Eric Walden: Big men no longer the center of attention in the NBA, and that’s too bad

Mark Eaton of the Utah Jazz seems to have Los Angeles Lakers player Kareem Abdul-Jabbar in hand during their NBA playoff game at the Forum in Inglewood, California May 8, 1988.(AP Photo/Douglas C. Pizac)

Kareem Abdul-Jabbar was the reason I became a basketball fan.

At 4 or so years of age, I caught a then-rare national broadcast of an NBA game, and was instantly transfixed by the tall, lanky, lithe, begoggled, balletic, otherworldly, skyhooking center. He was unlike anything I could have imagined (not surprising, I’ll admit, given my admittedly small worldview at the time). That didn’t change much even as I got older, however.

Whether directly tied to Kareem or not, though, my nascent basketball fandom was inevitably most impacted by other similar Colossuses (Colossusi?). The big men of the ’80s and ’90s NBA were enthralling to me — David Robinson’s smoothness of motion, Hakeem Olajuwon’s athleticism and skill, Patrick Ewing’s scowling ferocity, Dikembe Mutombo’s playful defensive mastery, Alonzo Mourning’s burning intensity and Shaq’s brute-force assaults on defenders and rims alike.

Later on, as my appreciation of the history of the game grew, I began to research others who I’d missed — Wilt, Russell, Moses, Walton, etc.

And while there were plenty of other smaller legends I loved along the way (Magic, Worthy, Bird, Dominique, Barkley, Jordan and so on), they couldn’t ever quite match the giants, the behemoths, the leviathans who made the progeny of 5-foot-7 and 5-foot-5 parents wish — against all apparent rational hope — that he might one day grow to be 7 feet tall.
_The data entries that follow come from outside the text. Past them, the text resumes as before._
r²SCAN+D4 run on delafossite LaCuO2 (R-3m), (10-10) face, t_film = 6.7 Å finished: EA = 3.48 eV
LDA run on W3MoSi8 (Cmmm), (010) surface, 7.9 Å film (remark: doubtful: it includes the strain energy of another functional's geometry) finished: surface energy per unit area = 2.69 J/m^2
PBE run on tetragonal NbP (I4_1md), (110) face, t_film = 10.6 Å (remark: doubtful: it includes the strain energy of another functional's geometry) finished: surface energy per unit area = 2.16 J/m^2
Stillinger-Weber (force field) run on trigonal HgZnSSe (P3m1) finished: volume per atom = 23.8 Å^3/atom
LDA run on tetragonal Al2SbBi (P-4m2), neutral Va_Al, 32-atom simulation cell, with respect to the elemental phases (remark: doubtful) finished: energy of formation = 1.57 eV
PBE run on orthorhombic CaZnCu4O6 (Pmm2) finished: mean bond length at the Zn site for 6-fold coordination = 2.212 Å
MACE-MPA-0 (machine-learned potential) run on Hf2CSn MAX phase (P6_3/mmc), neutral Va_Hf, 32-atom simulation cell, with respect to the elemental phases finished: energy of formation = 3.99 eV
HSE06 run on trigonal ScAlN2 (P3m1) finished: calculated minimum direct energy gap = 4.493 eV
LDA run on orthorhombic FeB (Pnma), (001) face, t_film = 4.0 Å finished: total magnetic moment per atom = 0.94 Bohr magnetons per atom
PBEsol run on orthorhombic VNbO4 (Imm2), F_O (next to 1 Nb and 2 V), 6.25% F substitution (remark: doubtful: the average over energy may be far from the value at the Fermi level itself, and can even change the other way) finished: density of states N(E) averaged over approximately EF ± 0.4 eV = 0.315 states/eV per atom, spin polarisation in the vicinity of the Fermi level = 56.57 %
PBE+D3(BJ) run on monoclinic BiSbSeTe2 (P2/m), two-dimensional structure, 3-layer slab (remark: doubtful: the gap is so narrow that the bands may be inverted) finished: harmonic mean of the directional hole effective masses = 0.414 mₑ
HSE06@PBE run on orthorhombic SnSiO4 (Cmmm), (010) face, t_film = 9.7 Å finished: EA = 5.25 eV
PBEsol run on orthorhombic Ti2CuAl (Pmmm), (110) face, t_film = 6.9 Å finished: vacuum work function = 4.37 eV
PET-MAD-S 1.6 (machine-learned potential) run on orthorhombic Al4As3Sb (Pmm2) finished: Debye temperature from elastic constants = 350.0 K
PBE0@PBE run on chalcopyrite ZnGeP2 (I-42d), (110) surface, 3.8 Å film finished: EA = 3.79 eV; vs experimental value: ZnGeP2 (I-42d): electron affinity = 3.5 eV
PBE+D3(BJ) run on AuSbS2 (P4mm) finished: volume per atom = 21.5 Å^3/atom
PBE run on clinopyroxene MgGeO3, (001) face, t_film = 5.1 Å finished: EA = 3.68 eV
r2SCAN run on rhombohedral Pb2SeTe (R-3m), (11-20) face, t_film = 6.7 Å finished: vacuum work function = 4.42 eV
LDA run on orthorhombic Cu4MnCdSn2S8 (Amm2) finished: density of states N(E) averaged over approximately EF ± 0.4 eV = 0.161 states/eV per atom, spin polarisation in the vicinity of the Fermi level = 8.41 %, highest spin moment of any atom = 3.896 Bohr magnetons, formation energy referenced to the I-42m phases of Cu2MnSnS4 and Cu2CdSnS4 = 4.862 meV atom⁻¹
HSE06 run on YSb, (001) slab, around 9 Å in thickness (remark: doubtful: this k-mesh is coarse for a metal) finished: vacuum work function = 3.94 eV
LDA (VWN) run on orthorhombic LaAu2 (Imma) finished: density of states N(E) averaged over approximately EF ± 0.4 eV = 0.738 states/eV per atom
r2SCAN run on double perovskite K2NaAlH6 finished: volume per atom = 12.9 Å^3/atom
rev-vdW-DF2 run on orthorhombic TaNbN2 (Imm2), (100) face, t_film = 8.8 Å (remark: doubtful: it includes the strain energy of another functional's geometry) finished: surface energy per unit area = 3.43 J/m^2
PBE run on rhombohedral LaYAl2O6 (R32) finished: mass per unit volume = 5.813 g/cm3, mean NN distance = 2.003 Å, cell parameter a = 5.362 Å, cell parameter along the c axis = 13.00 Å, mean bond length at the Y site for 3-fold coordination = 2.290 Å, mean bond length at the La site for 3-fold coordination = 2.408 Å
WC run on perovskite-type RbNbO3 (Amm2), neutral Va_Nb, 30-atom supercell finished: total spin magnetic moment of the cell = 1 Bohr magnetons, highest spin moment of any atom = 0.346 Bohr magnetons
LDA run on rhombohedral In3Te4 (R-3m), two-dimensional structure, number of layers: 1 finished: cleaving energy = 0.26 J/m^2
PET-OMat-S (machine-learned potential) run on monoclinic Ga4Al2As5N (Pm) finished: aggregate compressional wave velocity VP = 5.100 km s⁻¹, polycrystalline shear wave velocity = 2.933 km s⁻¹, Debye temperature from elastic constants = 351.4 K
HSE06@PBE run on 1T-SnS2, two-dimensional structure, 4-layer slab finished: calculated minimum direct energy gap = 2.471 eV; vs experimental value: bulk SnS2 (CdI2 type, P-3m1): smallest direct gap = 2.88 eV (single crystal, forbidden direct transitions, optical absorption)
SevenNet-0 (machine-learned potential) run on rhombohedral Zr2CO (R-3m), (10-10) face, t_film = 5.7 Å finished: surface energy per unit area = 2.10 J/m^2
MACE-MPA-0 (machine-learned potential) run on tetragonal GeO2 (P4_32_12) finished: volume per atom = 16.1 Å^3/atom; vs experimental value: GeO2 (P42/mnm): volume = 9.26 Å³/atom (diffraction)
BLYP run on Ta3Nb2C5 (R-3m) finished: density of states N(E) averaged over approximately EF ± 0.4 eV = 0.345 states/eV per atom
PBEsol run on hexagonal CaGa2GeTe (P6_3mc), neutral Ge_Ga (next to 1 Ga and 3 Te), 30-atom simulation cell, with respect to the elemental phases (remark: doubtful: it includes the strain energy of another functional's geometry) finished: energy of formation = 0.90 eV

That dream was eventually abandoned. Much like the center position in the modern NBA.

OK, that’s admittedly a bit hyperbolic. Technically, only the Houston Rockets have completely eschewed the position for now. And one Rudy Gobert-Bourgarel of Saint-Quentin, France might have a bone to pick with me the next time our paths cross.

Still, it’s hard not to look at the modern NBA and conclude that a league that was once actually premised upon and dominated by the presence of very tall men now has increasingly little use for them, unless they, too, can hit 3-pointers at a semi-efficient clip.
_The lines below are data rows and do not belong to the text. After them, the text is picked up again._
Simulation summary

orthorhombic In$_{2}$BiTe(001) surface (space group Cmcm, #63), slab thickness = 12.3 Å / HSEsol+SOC (remark: doubtful: the gap is so narrow that the bands may be crossed or inverted) / theoretical smallest direct gap: 0.249 eV
tetragonal TlHBr$_{2}$(100) surface (space group I4/mcm, #140), slab thickness = 11.0 Å / HISS / theoretical smallest direct gap: 3.886 eV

* bare copper(111) versus amorphous SiO2, OH coverage 4.1 nm⁻², initial uptake of isopropoxodimethylaluminium after the inhibitor acetylacetone (enol) (100 Pa; a layer with a one-molecule gap in each cell wherever it stays), P_prec = 10 Pa: transition-state theory on rev-vdW-DF2//r²SCAN+rVV10 (no better than guessing on published processes) (remark: this method missed its lab check on sticking probabilities; first steps on ideal surfaces, not a film's selectivity; one patch of a glass that a learned potential made; the reference surface relaxed to a lower form; the slab has a lower form; this approach missed its lab check on selectivity; uptake on Cu(111) is rough; uptake on SiO2 may be too high) decadic logarithm of the uptake rate ratio r(Cu(111))/r(SiO2) at 150 °C -0.4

DFT results

r2SCAN meta-GGA gives P incorporated on the Al sublattice in chalcopyrite copper aluminum disulfide (1 out of 8) a unit-cell parameter a of 5.284 Å, a unit cell dimension c of 10.56 Å, a ⟨d⟩ from the doped site to its 4 NNs of 2.374 Å and a relative variation of the volume per atom of 0.525 %.

DFT-LDA predicts that Nb incorporated on the Ta sublattice in Ta₂Ru₅As [Pbam, No. 55] (1 out of 8) has an electronic density of states near the Fermi level (within about 0.4 eV) of 0.512 states/eV per atom.

r2SCAN meta-GGA predicts that Zr incorporated on the vanadium sublattice in MgCuVO₄ [Cmcm, No. 63] (1 out of 4) has a net spin magnetisation per cell of 1 μB and a highest spin moment of any atom of 0.258 μB.

MACE-MPA-0 (machine-learned potential) gives Y₃Cu₂ [Cmmm, No. 65] an E_form of -0.18 eV per atom.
We ran r2SCAN on C14 WBe2 (space group P63/mmc) (non-spin-polarized) and found that its bulk modulus is 228 GPa.
When Cs4CoS2I2 (space group Immm) is calculated with r²SCAN+rVV10, the volume is 40.6 Å³ per atom.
Calculated properties

Interstitial N next to interstitial N in wurtzite GaN in P63mc (charge +2, Cs symmetry) was studied in PBEsol at r2SCAN's lattice (remark: the defect has a further local mode, which wasn't calculated), where its nitrogen–nitrogen bond distance (shortest in the defect centre) equals 1.286 Å.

crystal & space group & system & theory & remark & net spin moment [μ_B/atom] \\
\hline
CaVGe$_{3}$ (11-20) surface & P6$_{3}$/mmc & film thickness 9.2 Å & GGA-PBEsol & - & 0.12 \\
Rh$_{2}$Co$_{3}$ (10-11) surface & R-3m & film thickness 11.2 Å & r²SCAN & - & 1.55 \\
MgInVCl$_{6}$ & P312 & - & mBEEF & - & 0.22 \\
CrFe3Ir4 & I4/mmm & (100) surface, 3.7 Å film & r²SCAN & doubtful & 1.15 \\
lithium hexachloroiridate(IV) & R-3 & 2D sheet, 1 monolayer & r2SCAN+rVV10 & - & 0.11 \\
Ba2CoN2 & C2/m & (010) surface, 11.2 Å film & GGA-PBEsol & - & 0.27 \\
CoPdZn2 & P4/mmm & (110) surface, 8.2 Å film & GAM & - & 0.36 \\
CrMoRu$_{6}$Al$_{4}$ & Amm2 & - & GGA-PBEsol & - & 0.11 \\
La$_{3}$FeC$_{3}$ (001) surface & Cmcm & film thickness 5.4 Å & HSE & - & 0.30 \\
Co3Ni2Ag & P-6m2 & (11-20) surface, 6.4 Å film & r²SCAN & - & 1.20 \\
Pt$_{3}$Ag$_{2}$ & - & (0001) slab, thickness ~12 Å, Ru replacing the outermost Pt atoms & r²SCAN & - & 0.69 \\
LaCoPoO$_{6}$ (11-20) surface & P312 & film thickness 10.4 Å & vdW-DF2 & - & 0.11 \\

Computed values

In the lab, unstrained BAs (cubic (zinc blende), F-43m) shows a band gap of 1.82 eV (single crystal, 300 K, UV-visible absorption). GW (G0W0 from PBE) predicts that cubic BAs in F-43m (+2.4% uniaxial strain along [111]) has a calculated energy band gap of 1.70 eV.
Experimentally, unstrained InP (F-43m) has a band gap of 1.41 eV. GW (G0W0 from PBE) predicts that zinc-blende indium(III) phosphide (+2% biaxial strain parallel to (111), zero out-of-plane strain) has a calculated energy band gap of 0.94 eV.
PBEsol predicts that TiWAl2 in P4/mmm (on the lattice of TiCuAl2) has a calculated energy band gap of 0.00 eV.
Experimentally, unstrained ZnO (wurtzite, P63mc) has a band gap of 3.37 eV. GW (G0W0 from PBE) predicts that wurtzite zinc(II) oxide (under uniaxial strain of +0.75% in the [0001] direction) has a calculated energy band gap of 1.83 eV.
Experimentally, unstrained BaF2 (cubic fluorite, Fm-3m) has a band gap of 11.0 eV. B3LYP predicts that cubic BaF2 in Fm-3m (+2.4% uniaxial strain along [001], other dimensions held) has a calculated energy band gap of 8.96 eV.
When unstrained AlF3 (R-3c) is measured, the band gap is 11.0 eV (approximate value). HSE06@PBE predicts that rhombohedral aluminum trifluoride (lattice parameters set to GaF3 values) has a calculated energy band gap of 9.77 eV.
Experimentally, unstrained Li (bcc, Im-3m) has a band gap of 0 eV (a metal, no gap). optB88-vdW gives bcc metallic lithium (under biaxial strain of -1.5% in the (001) plane) a calculated energy band gap of 0.00 eV.
GW (G0W0 from PBE) gives boron antimonide (BSb) in F-43m, No. 216 a calculated energy band gap of 1.13 eV.
In experiments on BaS3 (P-421m), the band gap is 2.51 eV (nanostructure, diffuse reflectance). GW (G0W0 from PBE) gives BaS3 in P-421m a calculated energy band gap of 2.60 eV.
Experimentally, unstrained CoAl (Pm-3m) has a band gap of 0 eV (metallic, no gap). PBEsol gives B2 cobalt aluminide (under biaxial strain of +2.25% in the (111) plane) a calculated energy band gap of 0.00 eV.
As measured, unstrained SiO2 (phase not stated) has a band gap of 9.0 eV (indirect). GW (G0W0 from PBE) gives β-cristobalite silicon dioxide in I-42d, No. 122 (under biaxial strain of +3% in the (001) plane) a calculated energy band gap of 8.84 eV.
HSE06 gives YScP2O8 in I-4m2, No. 119 a calculated energy band gap of 6.43 eV.
Measurements on CuPd (Pm-3m) find a band gap of 0 eV (metallic, no gap). optB88-vdW predicts that B2 CuPd in Pm-3m has a calculated energy band gap of 0.00 eV.
MS2 gives CdHgSe2 in P-4m2, No. 115 (remark: doubtful: so small a gap may close between the k-points) a calculated energy band gap of 0.05 eV.
r2SCANh gives CdZnTe2 in P3m1 a calculated energy band gap of 1.85 eV.
revTPSS gives Cd2SSe in P-4m2, No. 115 (under biaxial strain of -0.8% in the (001) plane) a calculated energy band gap of 0.90 eV.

Calculated properties

ordered Al₀.₂₅Ga₀.₇₅P₀.₅As₀.₅ (space group Fmm2) | DFT-PBE | excess enthalpy over a mechanical mixture of P4̄m2 Al₂PAs and P4̄m2 Ga₂PAs 2.525 meV atom⁻¹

This is not really earth-shattering news, I know, but it makes me sad.

You will recall a few seasons ago when positional voting for All-Star Game starting lineups was amended to eliminate the one-center/two-forward format of forever in favor of three “frontcourt” positions.

Honestly, once coaches figured out a few years back that efficient 3s are a better percentage play than post-ups, it spelled the position’s doom.

Again, hyperbole. After all, Gobert’s rim protection is still a thing. Nikola Jokic’s all-around offensive brilliance is still a thing. Joel Embiid’s frequent falling down and being rewarded with free throws is still a thing.

Meanwhile, the Suns liked center DeAndre Ayton enough to draft him over Luka Doncic (though I think we can concede that was a mistake). Center James Wiseman is a candidate to go No. 1 in the next draft. So, centers are still kinda sorta a thing.

Just not in Houston, as the Rockets dealt away big man Clint Capela the other day, content to roll all smallball-like with 6-5 P.J. Tucker manning the middle. They’re betting they have enough 3-point shooting and defensive switchability to make life miserable for conventional opposing lineups. And they just might, if recent performances against the Jazz and Lakers are any indication.

I really hope centers aren’t ancient history. Basketball without exceptionally large humans is just weird to me. This whole Houston experiment is kinda making me worried that, in a copycat league, centers may not be long for the basketball world.

Then again, the Rockets lost by 36 and got outrebounded 51-29 by Ayton and the Suns on Friday night. So perhaps all Houston will end up doing is proving the big fellas still have a place in the game after all.